Julie, from Edinburgh, said: "It is a very, very rewarding job. I get an enormous amount of job satisfaction. I pretty much work 24 hours a day seven days a week but the good points far outweigh the bad. I imagine I'll still be doing it in 30 years' time."
But Julie is unusual. A crisis is looming in the foster care system. There is a shortage of 10,000 foster parents and a demographic time bomb means that two thirds are approaching retirement.
The massive increase in care applications since the Baby P case has also put the system under increased pressure.
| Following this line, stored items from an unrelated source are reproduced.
Q: What does ML-r²SCAN with HSE06 band edges give for WC/Si (001) (remark: this method failed a lab check)?
A: The hole barrier is 0.62 eV.

Task: estimate the ML-r²SCAN with HSE06 band edges result for CrB/Si (110), with segregated Mo (remark: this method failed a lab check).
Answer: hole barrier 0.59 eV

Task: estimate the ML-r²SCAN with HSE06 band edges result for Cr3Ga on Si(001) (remark: this method failed a lab check).
Answer: hole barrier 0.64 eV

Task: estimate the ML-r²SCAN with HSE06 band edges result for ReSi/6H-SiC (0001) (remark: this method failed a lab check).
Answer: hole barrier 1.84 eV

Learned estimates of DFT results for known or invented materials.

We ran ML-r²SCAN+rVV10 on the neutral Se vacancy in As₃SbSe₆ (space group No. 8) and found that its change in total cell magnetization due to one vacancy is 0.001 μB.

Predictions of a model fitted to DFT for known or invented materials (not calculations).

Crystal & Theory & Remark & Electron barrier [eV] \\
\hline
ZnO(10-10)–PdZn interface & ML-r2SCAN with HSE06 band edges & this method failed a lab check & 0.15 \\
GaSb(001)–TiPt$_{8}$ interface & ML-r2SCAN with HSE06 band edges & this method failed a lab check & 0.46 \\
β-Ga$_{2}$O$_{3}$(010)–YB$_{2}$ interface & ML-r2SCAN with HSE06 band edges & this method failed a lab check & 0.14 \\
H-terminated diamond(110)–La$_{3}$In interface & ML-r2SCAN with HSE06 band edges & this method failed a lab check & 4.13 \\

# Output of a DFT surrogate for known or invented materials (not first-principles results)

Si(001)–WRh3 interface, with segregated Al / ML-r²SCAN with HSE06 band edges (remark: this method failed a lab check) / n-type barrier height: 0.64 eV
BeTe(001)–Au2Pb interface / ML-r²SCAN with HSE06 band edges (remark: this method failed a lab check) / n-type barrier height: 1.91 eV
AlGaN2(0001)–Hf3Si2 interface / ML-r²SCAN with HSE06 band edges (remark: this method failed a lab check) / n-type barrier height: 0.76 eV
ScRu on GaAs(110) / ML-r²SCAN with HSE06 band edges (remark: this method failed a lab check) / n-type barrier height: 0.48 eV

Within ML-r²SCAN, P2SbSc6Se3 (No. 12) is found to have a formation energy from the elements of -1.69 eV atom⁻¹.
Si vacancy hopping in YSi (yttrium monosilicide) (No. 63) (path: the easiest) was studied in ML-r²SCAN on a learned potential's paths, where its E_mig equals 0.87 eV.
Ge3Mg2Pt5Ti (No. 123) was studied in ML-r²SCAN, quasi-harmonic to first order, where its α_V/3 at 300 K (r2SCAN) equals 12.8 ×10⁻⁶ K⁻¹.
The (01-12) surface of K3(CO3)F (R-3c) was studied in ML-r²SCAN, where its surface energy equals 0.34 J/m2.
AlGaAs2(112) [zincblende (110)]/niobium pentoxide (001) was studied in ML-r²SCAN+rVV10 with HSE06 band edges, where its valence-band offset (AlGaAs2 minus Nb2O5) equals 3.48 eV.
BiHfO6V (No. 18) was studied in ML-r²SCAN+U (remark: without LO-TO splitting), where its highest-frequency Γ mode without LO–TO splitting equals 915 1/cm.
amorphous Ta16.3Y8.8Hf3.9Bi3.6O67.3 was studied in ML-r²SCAN+rVV10 (remark: a learned potential made the glass), where its formation energy per atom equals -3.21 eV atom⁻¹.
Al2NZr6(331) (No. 225) was studied in ML-r²SCAN, where its workfunction equals 3.62 eV.
Cu(111) on Ni2Si(101) (Co2Si structure) was studied in ML-r²SCAN+rVV10 (remark: this method failed a lab check), where its ideal work of separation equals 3.46 J/m2.
Within ML-r²SCAN+rVV10, amorphous Y18.4Ti12Al7.1O62.4 (remark: a learned potential made the glass) is found to have a formation energy per atom of -3.61 eV atom⁻¹.
The (011) surface of Ge(SO4)2·2H2O (P21/c) (from the bulk band edges) was studied in ML-HSE06, where its VBM depth below vacuum equals 9.87 eV.
the Zn0.8125Mg0.1875O/Mg0.125Cd0.125Zn0.75O interface on a (0001) Mg0.375Zn0.625O substrate was studied in ML-HSE06 with spin–orbit coupling (remark: this method failed a lab check), where its valence-band offset (Mg0.1875Zn0.8125O minus Mg0.125Cd0.125Zn0.75O) equals -0.09 eV.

crystal; space group; system; method; remark; result
tetragonal Ba2Ca2As2O; I4/mmm, #139; -; ML-r2SCAN and r2SCAN+rVV10; -; static dielectric constant 20
BaSnF6(11-20) [R-3] on top of GaF3(10-11) [R-3c]; -; -; ML-r2SCAN+rVV10; this method failed a lab check; work of separation 1.0 J/m²
orthorhombic La2PdGa3; Fmmm, #69; -; ML-r2SCAN meta-GGA; -; shear modulus 29 GPa
tetragonal CaPd2Se3; P4_12_12, #92; neutral Se monovacancy (V_{Se}), Se-rich; ML-r2SCAN meta-GGA; -; formation energy 2.3 eV
BiInO3(100) [Pna2_1] covered by SnO(001) [P4/nmm]; -; -; ML-r2SCAN+rVV10 with HSE06 band edges; -; valence offset (film less substrate) 2.3 eV
Pm-3m LaAlO3(110) on F-43m BeSe(110); -; -; ML-r2SCAN+rVV10; this method failed a lab check; work of separation 1.7 J/m²
LaB6 contact to AlN(000-1); -; -; ML-r2SCAN meta-GGA; -; interface energy 2.4 J/m²
InNbO4; P2/c; neutral O vacancy, O-rich; ML-r2SCANh; -; formation energy 4.9 eV
amorphous antimony-tellurium-sulfur (31 at.% Sb, 20 at.% Te and 49 at.% S); -; -; ML-r2SCAN+rVV10; a learned potential made the glass; Young's modulus 21 GPa
CrRh3Li4; P2/m; -; ML-r2SCAN meta-GGA; -; shear modulus 42 GPa
monoclinic Ge2TeS; Pm, #6; interstitial Cl atom (Cl_{i}); an ML model of the study of a defect (r2SCAN+rVV10, against HSE06's band edges); further charges may be stable; defect's formation energy in mid-gap, under the growth that favours it 1.5 eV
β-Al0.75Ga1.25O3/β-Al0.75In0.25GaO3 on β-In0.5Ga1.5O3(001); -; -; an ML model of a dielectric-dependent hybrid + SOC; this method failed a lab check; electron barrier from the first layer into the second -0.1 eV
WSi2(001) [I4/mmm] on top of Ba4As2O(001) [I4/mmm]; -; -; ML-r2SCAN+rVV10 with HSE06 band edges; this method failed a lab check; electron barrier 0.3 eV
cubic Sr4BiK3O12; Im-3m, #229; -; ML-r2SCAN meta-GGA; -; predicted band gap 1.4 eV
orthorhombic Tc2O7; Pbca, #61; -; ML-r2SCAN meta-GGA; without LO-TO splitting; highest zone-center phonon frequency 1054 cm⁻¹
VSiTe3 (2L); -; -; ML-r2SCAN+rVV10; this method failed a lab check; work of separation 0.29 J/m²
monolayer ZrSe2 on VSe2; -; -; ML-r2SCAN+rVV10 with HSE06 band edges; this method failed a lab check; electron barrier 0.4 eV
Ge(110) [Fd-3m] covered by HfZrO4(001) [P2_1] [ferroelectric hafnia (100)], coincidence cell 3; -; -; ML-r2SCAN+rVV10 with HSE06 band edges; -; valence offset (film less substrate) -4.3 eV
MoTe2(0001) [P6_3/mmc] covered by BeSe(110) [F-43m]; -; -; ML-r2SCAN+rVV10 with HSE06 band edges; -; valence offset (film less substrate) -1.3 eV
K4Zn3SnF12; Im-3m; (211) surface; ML-r2SCAN meta-GGA; -; surface energy 0.4 J/m²
TaSi2(11−21) covered by Sn(100); -; -; ML-r2SCAN+rVV10; this method failed a lab check; work of separation 1.8 J/m²
Fe6SnSi; P4/mmm; -; ML-r2SCAN meta-GGA; -; formation energy 0.0 eV per atom
tetragonal LiInF4; I4_1/a, #88; F monovacancy (V_{F}); ML-DD-RSH-CAM; further charges may be stable; transition level above valence band (0/-1) 8.6 eV
orthorhombic TaSnAs; Amm2, #38; -; ML-DFT (PBEsol); -; bulk modulus 130 GPa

Q: What does ML-r2SCAN+rVV10 give for a SrHgI2(10-14) slab (R-3m) (from the bulk band edges)?
A: The valence band maximum below the vacuum level is 5.66 eV.

Task: estimate the ML-DFT-HSE06 result for a MoO3(001) slab (P4/nmm) (from the bulk band edges).
Answer: valence band maximum below the vacuum level 8.57 eV

Q: What does ML-DFT-HSE06 give for a Bi2V2O7(11-1) slab (C2/m) (from the bulk band edges)?
A: The valence band maximum below the vacuum level is 5.57 eV.

Task: estimate the ML-DFT-r2SCAN result for the (001) surface of K2WO3S (C2/m) (from the bulk band edges).
Answer: valence band maximum below the vacuum level 6.08 eV

Task: estimate the ML-DFT-HSE06 result for the (111) surface of Ra2LuSbO6 (Fm-3m) (from the bulk band edges).
Answer: valence band maximum below the vacuum level 4.03 eV

Q: What does ML-DFT-HSE06 give for the (111) surface of Ba3YP3 (P213) (from the bulk band edges)?
A: The valence band maximum below the vacuum level is 2.63 eV.

Task: estimate the ML-DFT-HSE06 result for a NaAlGe2O6(112) slab (C2/c) (from the bulk band edges).
Answer: valence band maximum below the vacuum level 8.86 eV

Task: estimate the ML-r2SCAN+rVV10 result for a HClO3(001) slab (P2_12_12_1) (from the bulk band edges).
Answer: valence band maximum below the vacuum level 8.77 eV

formula	space group	theory	result
TlNbB2O6	Pna21, No. 33	ML-DFT-r2SCAN	splitting between the lowest and second-lowest conduction bands 0.00 eV
Rh7InTe2	I4/mmm, No. 139	ML-DFT-r2SCAN	solar absorptance at zero transmittance 33.8 %
K4UCl7	C2/m, No. 12	ML-r2SCAN+U	E(VB) − E(VB−1) in the spin channel of the valence-band maximum 0.004 eV
MgPd2P2	I4/mmm, No. 139	ML-DFT-r2SCAN	vibrational contribution to the free energy at 100 K 30.0 meV/atom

# Estimates from a network trained on simulations for real and hypothetical materials (not calculations)

* La₂YBi₂ (211) (P4/mbm): ML-r2SCAN+rVV10 surface energy 1.0 J/m2
* Na₂P₃ (001) (Fmmm): ML-r²SCAN surface energy 0.3 J/m2
* Pd₂CuAl (101) (P4/mmm): ML-r²SCAN surface energy 1.8 J/m2
* La₂MgZrO₆ (100) (P2₁/c): ML-r²SCAN surface energy 1.3 J/m2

ML-DFT (r2SCAN) predicts that cubic Mn1 Re3 Si4 Ti24 in Pm3̄, #200 has a magnetisation μ0M of 0.069 T.
ML-DFT (r2SCAN) predicts that triclinic Mn2 O12 Zr5 in P1̄, #2 has a magnetisation μ0M of 0.002 T.
ML-r²SCAN+rVV10 predicts that monoclinic F1 O4 Sn2 V1 in P2₁, #4 has a magnetisation μ0M of 0.053 T.
ML-DFT (r2SCAN) predicts that Na6CaTl2Ni4Pd in Cmmm has a magnetisation μ0M of 0.008 T.
ML-r²SCAN+U predicts that hexagonal Ca1 Mn2 O4 in P6̄, #174 has a magnetisation μ0M of 0.001 T.
ML-r²SCAN+U predicts that rhombohedral Co1 Rh3 Se6 in R3̄m, #166 has a magnetisation μ0M of 0.010 T.
ML-DFT (r2SCAN) predicts that monoclinic Nb1 Np1 S3 Sr1 in P2₁/m, #11 has a magnetisation μ0M of 0.264 T.
ML-DFT (r2SCAN) predicts that V4Si in Pbcm has a magnetisation μ0M of 0.019 T.
ML-r²SCAN+U predicts that orthorhombic B1 Fe1 O4 Sr1 in Pnma, #62 has a magnetisation μ0M of 0.000 T.
ML-r²SCAN+U gives rhombohedral Ba2 Ni1 O12 U3 in R3̄m, #166 a magnetisation μ0M of 0.091 T.
ML-DFT (r2SCAN) gives orthorhombic Fe2 Na1 Ni1 in Cmcm, #63 a magnetisation μ0M of 0.001 T.
ML-DFT (r2SCAN) predicts that tetragonal Cu1 F6 P1 in P4/mbm, #127 has a magnetisation μ0M of 0.025 T.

Task: estimate the ML-r²SCAN result for intermetallic TiTaSn₂ (#6).
Answer: estimated band gap 0.00 eV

Formula & Symmetry & System & Method & Result \\
\hline
orthorhombic VAlFe$_2$O$_6$ & Pna2$_1$, No. 33 & T = 300 K & ML-r2SCAN+U & isotopically pure lattice thermal conductivity 5.9 W/(m K) \\
orthorhombic Sn$_8$KCs$_{15}$Br$_{12}$Cl$_{36}$ & Pmm2, No. 25 & temperature: 300 & ML-r2SCAN & mean lattice thermal conductivity with one isotope of each element at 300 K by the Boltzmann equation in r2SCAN 0.292 W/(m K) \\
monoclinic GeNb$_2$AsS$_{10}$ & Pc, No. 7 & T = 300 K & ML-r2SCAN & isotopically pure lattice thermal conductivity 1.62 W/(m K) \\
rhombohedral Na$_3$ZnS$_8$ & R-3, No. 148 & temperature: 300 & ML-r2SCAN & mean lattice thermal conductivity with one isotope of each element at 300 K by the Boltzmann equation in r2SCAN 0.83 W/(m K) \\
monoclinic Sr$_2$TlSbO$_6$ & P2$_1$/c, No. 14 & T = 300 K & ML-r2SCAN & isotopically pure lattice thermal conductivity 2.38 W/(m K) \\
monoclinic Mg$_3$Sr$_2$H$_{10}$ & C2/m, No. 12 & T = 300 K & ML-r2SCAN & isotopically pure lattice thermal conductivity 4.4 W/(m K) \\
Cu6HfTaS7I & R3m & temperature: 300 & ML-r2SCAN+rVV10 & mean lattice thermal conductivity with one isotope of each element at 300 K by the Boltzmann equation in r2SCAN 1.66 W/(m K) \\
monoclinic Ac$_2$O$_4$ & C2/m, No. 12 & T = 300 K & ML-r2SCAN & isotopically pure lattice thermal conductivity 8.3 W/(m K) \\
tetragonal MgTlLiF$_6$ & P4$_2$nm, No. 102 & T = 300 K & ML-r2SCAN & isotopically pure lattice thermal conductivity 2.37 W/(m K) \\
Na₄OIBr & I4mm, tetragonal & at 300 K & ML-r2SCAN & isotopically pure lattice thermal conductivity 1.23 W/(m K) \\
HfFeIrGa & F-43m & at 300 K & ML-r2SCAN & isotopically pure lattice thermal conductivity 11.6 W/(m K) \\
monoclinic InCs$_3$Se$_3$ & P2$_1$/c, No. 14 & T = 300 K & ML-r2SCAN+rVV10 & isotopically pure lattice thermal conductivity 0.271 W/(m K) \\
triclinic CoCr$_6$Br$_{10}$ & P-1, No. 2 & T = 300 K & ML-r2SCAN+rVV10 & isotopically pure lattice thermal conductivity 1.07 W/(m K) \\
tetragonal Ga$_2$MgGeP$_4$ & I-4, No. 82 & temperature: 300 & ML-r2SCAN & mean lattice thermal conductivity with one isotope of each element at 300 K by the Boltzmann equation in r2SCAN 34 W/(m K) \\
cubic Hf$_3$GeO$_8$ & P-43m, No. 215 & T = 300 K & ML-r2SCAN & isotopically pure lattice thermal conductivity 7.3 W/(m K) \\
hexagonal Ca$_3$Ge$_4$ & P6$_3$/m, No. 176 & T = 300 K & ML-r2SCAN & isotopically pure lattice thermal conductivity 2.04 W/(m K) \\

Estimates, from a fitted model

Columns: ML-estimated electronic dielectric constant; ML-estimated formation enthalpy per atom [eV/atom]; ML-estimated thermal conductivity [W/(m K)]; ML-estimated bandgap [electronvolts]; ML-estimated Vickers hardness [GPa]
PrTaO4 | 4.6, -3.52, 2.5, 4.4, 6.8
Cu2ZnSnS0.5Se3.5 | 9, -0.49, 2.3, 1.1, 2.55
Hf6InN9 | 7.8, -1.61, 5.7, 2.0, 20.7
Fe2.63Al0.2208Cr0.0092O4 | 5.9, -1.84, 8.0, 2.2, 8.6
CsDy2Cl7 | 3.0, -2.58, 0.71, 6.3, 0.91
EuBe2P2 | 10, -0.91, 9, 1.0, 7.3
HgB2S4 | 5.8, -0.42, 2.2, 2.9, 3.03
La2MnMgO6 | 4.9, -3.19, 3.4, 2.3, 9.0
Sm0.2Sb0.8F3 | 2.5, -2.76, 0.72, 5.2, 1.85
AlS | 5.9, -1.22, 12, 2.6, 2.46
cubic Pr2Ti2O7 (space group Fd-3m, cubic) | 5.1, -3.62, 1.9, 3.4, 10.2
VCu2SiPO9 | 3.3, -2.14, 2.7, 2.7, 6.7
LaTi3I3N4 | 7.9, -1.48, 2.9, 1.1, 4.39
Yb2Mo4Co2O9 | 7.7, -2.09, 3.9, 0.9, 8.1
ScAgS2 | 7.5, -1.43, 1.4, 2.1, 1.93
NaCa3SnH3 | 7.9, -0.57, 1.7, 1.3, 2.17
Tl0.96Rb0.04Sb4F13 | 2.7, -2.34, 0.70, 4.9, 1.46
NdFe2ClO4 | 4.8, -2.32, 4.4, 1.8, 4.97
PInSeS3 | 5.6, -0.49, 1.6, 2.9, 2.32
CsClO2 | 2.6, -0.85, 1.2, 3.5, 0.87
tetragonal Cs3FeO8 (space group I-42m, tetragonal) | 3.0, -1.12, 1.1, 2.1, 1.73
YInSF4 | 3.1, -3.15, 1.8, 3.9, 3.51
Hf0.5Y0.5O1.9 | 4.0, -3.86, 2.2, 5.0, 12.8
triclinic Gd5As11O24 (space group P1, triclinic) | 4.0, -2.18, 2.1, 3.7, 3.57
BiOBr0.4I0.6 | 7.1, -1.08, 0.9, 1.8, 1.39
CdAs2O4 | 3.9, -1.39, 1.8, 3.7, 2.68
Ba2Fe12Ni2S22 | 10, -0.75, 2.1, 0.44, 3.22
PdBr | 7.5, -0.36, 8, 1.3, 0.92
CsNiCl0.6F2.4 | 2.3, -2.38, 1.5, 4.4, 1.83
LaSn4P12 | 14, -0.30, 4.3, 0.9, 4.14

Local authorities are reporting that the situation is the worst it has ever been, with no beds available at all in some areas and not enough foster families with specialist skills needed to look after children with complex needs. In March, 832 care applications were submitted to the family courts – the highest figure ever recorded. In 2009-10 there were 8,684 care applications compared to 6,496 the previous year, a rise of 33.7 per cent.
The latest official figures for March 2009 showed a 5.2 per cent rise in the numbers of children living with foster families in England and Wales compared to the same month the previous year.
The chronic shortage of foster families means that too many traumatised and vulnerable children will be moved from home to home, forced to live miles from their friends and family and to be separated from their brothers and sisters. The resulting disruption and instability can be extremely damaging to children and can harm their longer-term ability to make and maintain relationships and to succeed at school.
There are an estimated 72,000 foster carers in the UK, with almost two-thirds aged 50 and over. Only 6 per cent of foster carers are in their 30s, 29 per cent in their 40s, 38 per cent in their 50s, 24 per cent in their 60s and 3 per cent in their 70s.
Robert Tapsfield, chief executive of the Fostering Network, fears that the situation could be made worse by any cuts in next week's emergency Budget. He said: "Services for children in care have been underfunded for too many years and to make cuts will mean a foster care system will be... unable to cope.
"When foster care works, it works really well, and outcomes are improving. However, children in care are still over-represented in prison populations, more likely to suffer from mental health problems or be homeless. Failure to maintain funds and invest in good quality foster care is a false economy.
The Fostering Network is calling for an additional £580m across the UK to ensure that foster care is properly funded including better pay, support and training for foster families.
Martin Narey, chief executive of the children's charity Barnado's, said: "The Government needs to urgently invest in a hard-hitting national recruitment drive for foster carers, it is past overdue."
Case study: The best job in the world but it pays less than minimum wage
Michele Sutcliffe loves being a foster carer but she can understand why there is a recruitment crisis in the profession.
Michele, 46, of Weaverham, Cheshire, has fostered children for the past 15 years with her husband Paul, who gave up work five years ago to be a full-time carer. They have two children of their own, aged seven and three, foster an eight-year-old girl and also offer emergency and respite placements. They receive a fee of £130 a week.
She said: "People do not go into fostering for the money but equally when one of you gives up work to support these children for less than the minimum wage it can be very difficult.
"I know people who have left fostering to work in Sainsbury's or B&Q just because they can't afford it any more. That's very sad because fostering is the best job in the world. The children are absolutely wonderful and you want to get them as much help and support as possible. Because the children are left at home for longer nowadays they have more difficulties than when I first started fostering.
"I think people are put off because of the money and because they are worried they won't get the support they need."